I've been super busy today, dinner is simmering in the slow cooker, the washing has been hung out, the bathroom and toilet are sparkling clean.
I've updated middle son's resume, read several blog posts, checked out what everyone is doing on Facebook and I've even taken the time to subscribe to several new blogs.
Actually, I'm just avoiding what makes me feel uncomfortable.
I'm writing this post and guess what, I still haven't opened the latest manuscript for my book. Yes that thing which makes me step out of my comfort zone is at the bottom of my list of things to do today - but at least it is on that list.
The reality is that I'm the worlds worst procrastinator when something is uncomfortable or not flowing smoothly. When something is so important to me that my heart aches at the thought of not being able to do it successfully then I avoid doing it rather than risk doing it badly.
I wrote yesterday, I dithered and edited and put some words on the page but it's stuck...stuck...stuck, so instead, I spend my time doing lots of worthless crap to make me feel better about not writing - why is that? I don't have an editor or publisher breathing down my neck, the only pressure I put on me is from myself.
God forbid that I would actually believe I need an editor or publisher.
One of the many blog posts that I read today to avoid doing what I most wanted to be doing was how 'not writing or being stuck' is because of our belief systems. So if you need a reason like me to not be doing something then go take a peek http://menwithpens.ca/why-you-cant-write/
I don't write because I'm stuck, I read lots of blog posts about why I could be stuck and then I write about not writing and being stuck. It's all kind of dumb in a round circular kind of fashion.
Okay so shoot me, I had to find something which justifies why I'm not writing. Anything else in my life I tackle head-on with a no holds barred attitude. I just knuckle down and get it done, writing though is a total different ball game.

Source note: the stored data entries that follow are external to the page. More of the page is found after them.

First-principles data

Calculations on Co1 Fe2 V1 (P4/mmm) with MACE-MPA-0 (machine-learned potential) yield a cell volume per atom of 12 Å³ per atom.
With LDA, we obtain for PbMnCl6 (Pmma) a maximum site-projected spin moment of 3.652 Bohr magnetons.
Calculations on body-centered cubic elemental silver with PBE+D3(BJ)-ATM+SOC yield an average electron speed at the Fermi level of 13.63 10⁵ m/s, an elastic modulus C11 of 98.74 GPa, an elastic modulus C12 of 109.0 GPa and an elastic modulus C44 of 64.57 GPa.
With HSE06, we obtain for Ca1 O9 Pb2 Zr3 (P4mm) a calculated band gap Eg of 3.7 eV.
Calculations on a sheet of HfZrSe4 (+3% uniaxial strain along a shortest lattice vector) with PBEsol yield a calculated band gap Eg of 0.4 eV.
With LDA, we obtain for HfTiO4 (I-4m2) (remark: doubtful) a wavenumber of the lowest-lying optical phonon at the Brillouin zone centre (negative if imaginary) of -46.25 cm^-1.
With HSE06, we obtain for Cs1 F6 Rb2 Sc1 (I4/m) (+2.4% (110) biaxial strain) a calculated smallest direct gap of 8.128 eV.
Calculations on Mo2 N3 Nb1 (P63/mmc) with PBEsol yield a formation enthalpy of -0.8 eV per atom.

It's not like I've never done it, I've written two books, fiction and non-fiction and I've had reasonable to good reviews. I don't think I suck totally but at the same time my brain doesn't believe me and keeps inventing reasons why I shouldn't be writing.
So it now seems that I need to take a few of my crappy inner beliefs, turn them on their head and rewrite them and just bloody put my bum in the seat and write. Or perhaps I could make some muffins and cakes for lunches this week....KIDDING, but I definitely need to rewire my belief system and just write.
Who cares if it sucks.....if it sucks then I don't even have to show anybody do I?
So what's your belief system stopping you from doing?